Every month, Writer’s Edit selects one work to feature as our Story of the Month. This year we’re going behind the scenes of the writing to discuss inspirations and influences with the authors themselves.
We discussed writing and reading with Katrina Kemp, author of ‘Word-Flies‘, a story using two rounded characters which features as our March Story of the Month.
Tell us about yourself! What’s your writing history like, and what are your accomplishments so far?
I produce writing eclectically and sporadically, mainly articles, short stories and fiction for children, as well as academic and professional writing in the field of education. I am currently completing a thesis about creativity in the school context.
Last year I received a short story prize during the Verge arts festival at the University of Sydney, and the year before that had a short story selected for publication in the Hermes journal, the longest running literary journal in Australia.
Where did your inspiration for the story come from, and what was the writing process like?
The story is of course about the need for self-expression, wherever and whoever we are. Troubled by my own annoying word-flies which buzz around in my head, especially when I am sitting on the toilet with a few minutes to think, I realised that the idea fitted with the character of Pyrrho.
He is a character who features in several inter-related short stories, carrying an air of naïveté which reminds me of Candide by Voltaire, without the extreme optimism.
In Pyrrho’s wanderings, he finds himself in the company of various people who are in some way a revelation. Despite his age, he embodies a childlike perspective on the mystery of other people.
In Word-Flies, he is free from responsibility and the oppression of materialism, but there is still no escape from human consciousness, which demands that we represent our experience in language and art.
Everywhere I go, I carry around a notebook to scribble in; the back of it is called Ungoogled, that is the creative writing part that has nothing to with work, computers and the demands of online life. Word- Flies began in there, just with the central concept of someone experiencing those annoying limits on freedom.
The character voices in ‘Word-Flies’ are very authentic; Chupa’s Aussie vernacular is spot on and Pyrrho has such unique expression. How did you translate that in the dialogue?
Pyrrho and Chupa feature in several of my stories, along with various other misfits adrift in the world: artists, feral teenagers, people who struggle with social acceptability.
Chupa is young but world-weary; Pyrrho is aged but innocent.
Their meetings in the story contrast their characters through the dialogue but hopefully also expose what they have in common. They are juxtaposed but they connect through aimlessness and alienation.
They do not really speak the same language: the dialogue gives voice to people from different worlds and shows that age and background does not determine who we can connect with.
Who are your literary influences? What are your favourite, must-read books?
I love any writer who can use the power of language to either authentically evoke human experience or transport us to worlds beyond it.

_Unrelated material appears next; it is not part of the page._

- La₄Ni₃Ge [Pmm2]: r²SCAN bulk modulus B 59 GPa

As far as I am concerned, your life is not complete until you have read Mervyn Peake’s extravagantly weird and sinister Gormenghast Trilogy, named after the labyrinthine castle which is the home of Titus Groan and his terrifying mother; a force of nature who has birds nesting in her hair and sends Titus away with the nanny after his birth, instructing that she will see him when he turns six.
It is a scathing critique of aristocracy, class structure and absurd power-based traditions, but in terms of imagination, nothing comes near it, not even my next favourite, Tolkien.
I love sharing imaginative literature that draws young children into wanting to read for themselves. Roald Dahl always does the trick.
What advice would you give to other writers? What’s the best lesson you’ve learned?
I feel that you have to write about whatever means something to you; develop an authentic voice, whether or not you feel people will like it or want to publish it.
Let the characters live in your imagination, which might be a cliché, but it is true for me.
I have these people in my head with an independent existence. They are not me or anyone I know, but they exist and I have to tell people about them through writing.
I have learned that the pragmatics of life interrupt the connections you have with your characters and you have to revisit them again and again to make them authentic and to maintain the imaginary world they inhabit.